[600] in cryptography@c2.net mail archive
Re: The unmentionable algorithm
daemon@ATHENA.MIT.EDU (jamesd@echeque.com)
Mon Apr 21 13:27:28 1997
From: jamesd@echeque.com
Date: Sun, 20 Apr 1997 08:12:19 +0800
To: Steven Bellovin <smb@research.att.com>, Adam Back <aba@dcs.ex.ac.uk>,
coderpunks@toad.com, cryptography@c2.net
At 09:40 PM 4/20/97 -0400, Steven Bellovin wrote:
> DES really is easy to describe. The implementation problems arise
> because we generally use languages that are too low-level. This is
> it:
>
> for i = 1 to 16
> l[i] = r[i-1]
> r[i] = l[i-1] XOR f(R[i-1], K[i])
Except of course that f is not at all easy to describe,
and you have not defined R, and you have left out some other
stuff.
> What have I left out?

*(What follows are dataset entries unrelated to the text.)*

Computed values

* zinc-blende aluminum phosphide, -1.5% uniaxial strain along [110]: GW (G0W0@PBE) calculated Eg^dir 4.079 eV; vs measured: unstrained AlP (F-43m): smallest direct gap = 3.6 eV (298 K, at zone centre)
* Al₂NP in #160: TPSS (remark: doubtful: it includes the strain energy of another functional's geometry) E_form -0.71 eV/atom
* SnPb₂SiGe₄ in #38, +1.5% biaxial strain in the (010) plane: LDA calculated bandgap energy 0.00 eV
* GaNi2Al in Fm-3m: vdW-DF-cx (remark: without LO-TO splitting) highest optical phonon frequency at Γ 310 cm⁻¹
* LaYAl2O6 in R32, -0.5% biaxial strain in the (0001) plane: PBE strain-induced change in total energy 0.860 meV per atom, average in-plane stress (tensile positive) -2.251 GPa
* Ti₃Hf₂C₂N₃ in #8: PBEsol distance from nitrogen to the closest atom in its first coordination shell 2.144 angstrom, largest N–ligand distance in the first coordination shell 2.254 angstrom
* SbAsN2, sheet, +2.25% biaxial strain in its plane: HSE06@PBE calculated Eg^dir 2.598 eV
* AuAg3In3Ga in Amm2, -3% biaxial strain in the (010) plane, other dimensions held: PBE mean NN distance 2.864 angstrom, distance from gold to the closest atom in its first coordination shell 2.877 angstrom, largest Au–ligand distance in the first coordination shell 3.155 angstrom
* wurtzite copper(I) chloride, +1.6% uniaxial strain along [1-100], other dimensions held: PBE mean NN distance 2.348 angstrom, distance from copper to the closest atom in its first coordination shell 2.348 angstrom, largest Cu–ligand distance in the first coordination shell 2.368 angstrom
* CoAuSn8 in C222: PET-OMat-S (machine-learned potential) average volume per atom 24.5 Å3/atom
* 3R-silver indium oxide: PBE+D3(BJ) calculated Eg^dir 0.869 eV; vs measured: smallest direct gap = 3.0 eV (3-layer polytype, powder, diffuse reflectance)
* ZrTi4N5 in Immm, at 1.5 GPa: AM05 density of states within about 0.2 eV of the Fermi energy 0.387 states/eV per atom
* ZrVS4 in P-3m1, +1% biaxial strain in the (0001) plane: r²SCAN total magnetic moment per atom 0.17 μB/atom
* α-Ga4GeO8 in C2/m, at 3 GPa: BLYP hole effective mass (harmonic mean over directions) 3.172 mₑ
* ZnSnSe₂ in #6: PBEsol (remark: without LO-TO splitting) highest optical phonon frequency at Γ 210 cm⁻¹
* Ga₂Al₂SbPAs₂ in #39, -3% biaxial strain in the (010) plane: MACE-MPA-0 (machine-learned potential) average volume per atom 23.2 Å3/atom
* cubic perovskite SrNbO3 in Pm-3m: PBE average volume per atom 13.4 Å3/atom; vs measured: SrNbO3 (Pnma): volume = 13.07 Å³/atom (diffraction)
* SrPbF₄ in #166: SevenNet-l3i5 (machine-learned potential) lowest q = 0 optical phonon frequency ν_opt (minus sign if imaginary) 63.72 cm⁻¹
* zinc selenide (ZnSe): r²SCAN (remark: doubtful: it includes the strain energy of another functional's geometry) E_form -0.85 eV/atom; vs measured: formation enthalpy = -163 kJ/mol (298 K)
* V₂TaNbS₈ in #12: r²SCAN density of states within about 0.4 eV of the Fermi energy 0.650 states/eV per atom
* zeta phase FeZn₁₃, +1.5% biaxial strain in the (001) plane: AM05 average volume per atom 13.5 Å3/atom; vs measured: unstrained FeZn13 (C2/m): volume = 14.66 Å³/atom (293 K, diffraction)
* α-cristobalite germanium dioxide, +0.5% uniaxial strain along [110]: PBE0@PBE calculated Eg^dir 6.074 eV; vs measured: unstrained GeO2 (rutile, P42/mnm): band gap = 4.6 eV (single crystal, spectroscopic ellipsometry)
* KTlH4N2 in Pm: LDA E_form -0.34 eV/atom
* Hf₂TiNbN₄ in #160, -2% biaxial strain in the (0001) plane: PBE density of states within about 0.2 eV of the Fermi energy 0.336 states/eV per atom
* InGa3O6 in Cm, at 12 GPa: HSE06@PBE calculated Eg^dir 3.870 eV; vs measured: In0.5Ga1.5O3 (alloy, monoclinic beta-Ga2O3 type (dominant), C2/m): band gap = 4.55 eV (film)
* NaMgGaO₃ in #15: PBEsol average volume per atom 11.7 Å3/atom
* Zn₄SSe₂Te in #156: PBE (remark: without LO-TO splitting) highest optical phonon frequency at Γ 294 cm⁻¹
* Ba₂SnTiO₆ in #225, -2% biaxial strain in the (001) plane: PBE low-frequency dielectric constant 37.1
* zinc-blende BeS in F-43m: PBEsol E_form -1.12 eV/atom; vs measured: formation enthalpy = -56.1 kcal/mol (sphalerite, powder)
* Ti6Ni7Ga16 in Fm-3m: PBE cell length a 11.88 angstrom
* ordered NiGe₀.₂₅Si₀.₇₅ in #6: PBE E_form -0.44 eV/atom
* SnPbGe₂ in #115: PW91 (remark: doubtful: it includes the strain energy of another functional's geometry) E_form 0.16 eV/atom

First-principles data

Compound & Space group & Case & experimental value & Theory & Remark & Result \\
\hline
monoclinic Ba$_{2}$BiTaO$_{6}$ & - & - & - & GGA-PBEsol & - & electron band mass 0.47 m_0 \\
ordered PdTe$_{0.5}$Se$_{0.5}$S & P1, No. 1 & P1 chemical order, 56% hetero-pairs & - & GGA-PBEsol & - & energy per atom referenced to the P21 atomic arrangement -0.106 meV per atom \\
rhombohedral PbZrN$_{2}$ & R$\bar{3}$m & - & - & GGA-PBEsol & doubtful: two programs disagree under PBEsol & softest optical mode frequency at q = 0 (negative if unstable) -72.60 cm-1 \\
hexagonal HgS & P6$_{3}$/mmc & - & - & DFT-LDA & - & DOS within ~0.2 eV of E$_{F}$ 0.274 states/eV per atom; mean Fermi speed 4.220 10⁵ m/s \\
monoclinic Li$_{2}$GeTe$_{3}$ & Cc & - & - & GGA-PBEsol & - & density 4.682 g/cc; average nearest-neighbor distance 2.640 Å; lattice constant a 6.818 Å; b lattice parameter 13.54 Å; cell parameter along the c axis 7.213 Å; β (conventional cell) 91.19 degrees \\
tetragonal RbCdCl$_{2}$Br & P4/mmm & - & - & DFT-LDA & - & Hill shear modulus 15.64 GPa; Hill Young's modulus E$_{H}$ 41.58 GPa; elastic modulus C$_{11}$ 76.91 GPa; elastic modulus C$_{12}$ 25.36 GPa; elastic modulus C$_{13}$ 21.94 GPa \\
KAlSiO4 & I-4 & -0.5% biaxial strain in the (001) plane & - & r²SCAN & - & directional harmonic mean hole mass ⟨1/m$_{h}$*⟩⁻¹ 2.442 m_0; 50th-percentile optical transition energy 13.80 eV; ΔE vs. the undeformed cell 0.352 meV per atom; average of the two in-plane principal stresses (tension taken as positive) -0.520 GPa \\
orthorhombic CsPbI$_{3}$ & Cmcm & - & - & PET-MAD-S 1.6 (machine-learned potential) & - & Hill shear modulus 7.04 GPa; Hill Young's modulus E$_{H}$ 18.27 GPa; ΔE relative to Pnma 9.13 meV per atom; isotropic Poisson ratio (VRH) 0.298; polycrystalline longitudinal sound velocity 2.181 km/s; polycrystalline transverse sound velocity 1.170 km/s \\
rhombohedral MnCo$_{3}$ & R$\bar{3}$m & - & - & BEEF-vdW & doubtful: it includes the strain energy of another functional's geometry & ΔH$_{f}$ 0.11 eV atom⁻¹ \\
Pb4Zn3Se7 & R3m & at 1 GPa & - & PET-OMAD-S (machine-learned potential) & - & average volume per atom 23.3 Å3/atom \\
Zr2TiPd2Ni2As4 & Pm & -3% biaxial strain in the (001) plane & - & GGA-PBEsol & - & average volume per atom 15.7 Å3/atom \\
tetragonal TaV$_{4}$W$_{5}$ & P4/mmm & - & - & PET-MAD-S 1.6 (machine-learned potential) & without LO-TO splitting & highest phonon wavenumber at q = 0 (without LO–TO splitting) 302 cm-1 \\
tetragonal CeIrAl$_{4}$Ga$_{2}$ & P4/mmm & under +6.75% shear between [110] and [001] & - & HSE & - & DOS within ~0.2 eV of E$_{F}$ 0.354 states/eV per atom; ΔE vs. the undeformed cell 18.78 meV per atom; shear stress 4.862 GPa \\
monoclinic C$_{10}$H$_{16}$N$_{2}$O$_{3}$Te$_{4}$ & C2/c & - & - & r2SCAN+D3(BJ) & - & electron band mass 3.92 m_0 \\
rhombohedral SrSc$_{2}$FeO$_{6}$ & R$\bar{3}$ & - & - & WC & - & net magnetic moment μ 0.20 μB per atom \\
ZrPtSSe3 & Cm & - & - & HSE06+D3 & - & theoretical E$_{g}$ (direct) 1.761 eV; 50th-percentile optical transition energy 4.195 eV \\
tetragonal NbPt$_{6}$Ga & P4/mmm & - & - & mBEEF & - & DOS within ~0.2 eV of E$_{F}$ 0.306 states/eV per atom \\
trigonal Ga$_{2}$TeSe & P3m1 & - & - & HSE06+D3 & - & elastic modulus C$_{33}$ 20.87 GPa; elastic modulus C$_{44}$ 5.93 GPa; isotropic Poisson ratio (VRH) 0.234 \\
trigonal Rh$_{3}$NiGa$_{2}$ & P$\bar{3}$m1 & -2% strain applied along the [1$\bar{1}$00] axis & - & r²SCAN & - & DOS within ~0.2 eV of E$_{F}$ 0.469 states/eV per atom; spin polarisation in the vicinity of the Fermi level -53.13 %; highest spin magnetic moment among all atomic sites 0.982 μB; ΔE vs. the undeformed cell 4.230 meV per atom; applied uniaxial stress (σ > 0 for tension) -4.380 GPa \\
C1b NiMnSb & - & - & volume 17.16 Å³/atom (diffraction) & PET-OMat-S (machine-learned potential) & - & average volume per atom 17.2 Å3/atom \\
tetragonal KAlSe$_{2}$ & I4/mcm & -1.2% (001) biaxial strain & - & HLE17 & - & theoretical bandgap energy 3.78 eV \\
cubic Ti$_{3}$Sn & Pm$\bar{3}$m & - & - & DFT-LDA & doubtful & mean Fermi speed 1.997 10⁵ m/s \\
tetragonal BaCu$_{2}$O$_{2}$ & I4$_{1}$/amd & lattice parameters set to SrCu$_{2}$O$_{2}$ values & - & GGA-PBEsol & - & theoretical bandgap energy 1.20 eV \\
tetragonal Mn$_{4}$Fe$_{2}$GeSi & P$\bar{4}$m2 & under biaxial strain of -3.6% in the (001) plane, other dimensions fixed & - & r²SCAN & doubtful & net magnetic moment μ 0.50 μB per atom \\
monoclinic C$_{2}$N$_{2}$O$_{6}$S$_{2}$ & C2/c & under 3 GPa pressure & - & r2SCAN+rVV10 & - & electron band mass 2.97 m_0 \\
rhombohedral CuGeBiSe & R3m & - & - & MACE-MPA-0 (machine-learned potential) & - & softest optical mode frequency at q = 0 (negative if unstable) 35.80 cm-1 \\
ZrNb2VN4 & P2/m & no spin & - & GGA-PBEsol & - & DOS within ~0.4 eV of E$_{F}$ 0.576 states/eV per atom; total energy referenced to the ferromagnetically initialised calculation 6.79 meV per V atom \\
tetragonal TiCoCu & I4mm & - & - & LDA (VWN) & - & net magnetic moment μ 0.00 μB per atom \\
tetragonal Ti$_{5}$Rh$_{4}$Al & P4/mmm & - & - & AM05+SOC & - & DOS within ~0.2 eV of E$_{F}$ 1.201 states/eV per atom \\
tetragonal Sr$_{3}$Al & P4/mmm & - & - & PET-OMat-S (machine-learned potential) & - & average volume per atom 42.5 Å3/atom \\
cubic MgSnF$_{6}$ & Fm$\bar{3}$m & - & - & MACE-MPA-0 (machine-learned potential) & without LO-TO splitting & highest phonon wavenumber at q = 0 (without LO–TO splitting) 631 cm-1 \\
monoclinic Y$_{5}$Pt$_{4}$ & C2/m & - & - & MACE-MPA-0 (machine-learned potential) & - & Hill shear modulus 27.08 GPa; Hill Young's modulus E$_{H}$ 72.75 GPa; isotropic Poisson ratio (VRH) 0.343; polycrystalline longitudinal sound velocity 3.508 km/s; polycrystalline transverse sound velocity 1.714 km/s; Debye temperature Θ$_{D}$ from the average sound velocity 197.3 K \\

[r2SCAN+U+rVV10] CuAl2Cl8 (P21/c): average spin moment ms per Cu site including the moments it induces = 1 μB
[r2SCAN+rVV10] monoclinic K2MnP2S6 (P21/c): average spin moment ms per Mn site including the moments it induces = 5 μB
[r2SCAN] cubic Fe2Sc2O7 (Fd-3m): average spin moment ms per Fe site including the moments it induces = 3.98 μB
[r2SCAN] tetragonal NbV2Sn (P4/mmm) (remark: With all its spins parallel, the crystal lies 58 meV per spin above this order in r2SCAN, which is far more than in the model. So its spins don't follow the model, and none of these values can be relied on): average spin moment ms per V site including the moments it induces = 1.28 μB
[r2SCAN+U] monoclinic Pb2CeCrO6 (P21/c): average spin moment ms per Cr site including the moments it induces = 2 μB
[r2SCAN+U+rVV10] orthorhombic Tl2MnCl3F (Immm): average spin moment ms per Mn site including the moments it induces = 5 μB
[r2SCAN] orthorhombic HfTaCr (Imma): average spin moment ms per Cr site including the moments it induces = 1.23 μB
[r2SCAN+U+rVV10] monoclinic MnGa2I2Br6 (C2/m): average spin moment ms per Mn site including the moments it induces = 5 μB
[r2SCAN+U] tetragonal ScSnMoO6 (P42nm): average spin moment ms per Mo site including the moments it induces = 1 μB
[r2SCAN+U] rhombohedral Mg2MnHfO6 (R3): average spin moment ms per Mn site including the moments it induces = 3 μB
[r2SCAN+U] orthorhombic RbEuI3 (Cmcm): average spin moment ms per Eu site including the moments it induces = 6.96 μB
[r2SCAN] Cs3Fe2S4 (Pnma): average spin moment ms per Fe site including the moments it induces = 4.23 μB
[r2SCAN+rVV10] tetragonal MnAl2Te4 (I-4): average spin moment ms per Mn site including the moments it induces = 5 μB
[r2SCAN+U] tetragonal MnOF (P41212): average spin moment ms per Mn site including the moments it induces = 4 μB
[r2SCAN+U] monoclinic KCoPO4·H2O (Pc): average spin moment ms per Co site including the moments it induces = 3 μB
[r2SCAN] rhombohedral SiB6 (R-3m): average spin moment ms per Si site including the moments it induces = 0.55 μB
[r2SCAN] orthorhombic SrTcO3 (Pnma): average spin moment ms per Tc site including the moments it induces = 2.56 μB
[r2SCAN] orthorhombic CrMnRu2 (Amm2): average spin moment ms per Cr site including the moments it induces = 2.15 μB, average spin moment ms per Mn site including the moments it induces = 2.49 μB
[r2SCAN+U] uvarovite (Ca3Cr2Si3O12): average spin moment ms per Cr site including the moments it induces = 3 μB
[r2SCAN+U] Pb2Mo(PO4)(P2O7) (P21/c): average spin moment ms per Mo site including the moments it induces = 3 μB
[r2SCAN] rhombohedral V2AuN (R-3m) (remark: With all its spins parallel, the crystal lies 21 meV per spin above this order in r2SCAN, which is far less than in the model. So its spins don't follow the model, and none of these values can be relied on): average spin moment ms per V site including the moments it induces = 0.88 μB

Nothing complex.
If your claim was true, you would not have left it out.
If I am allowed to use "high level functions" I can define any
algorithm in one line.
You can define RC4 in ordinary arithmetic operations in a few
lines.
If you try to define DES in terms of those ordinary arithmetic
operations, you will run on for about ten times as long.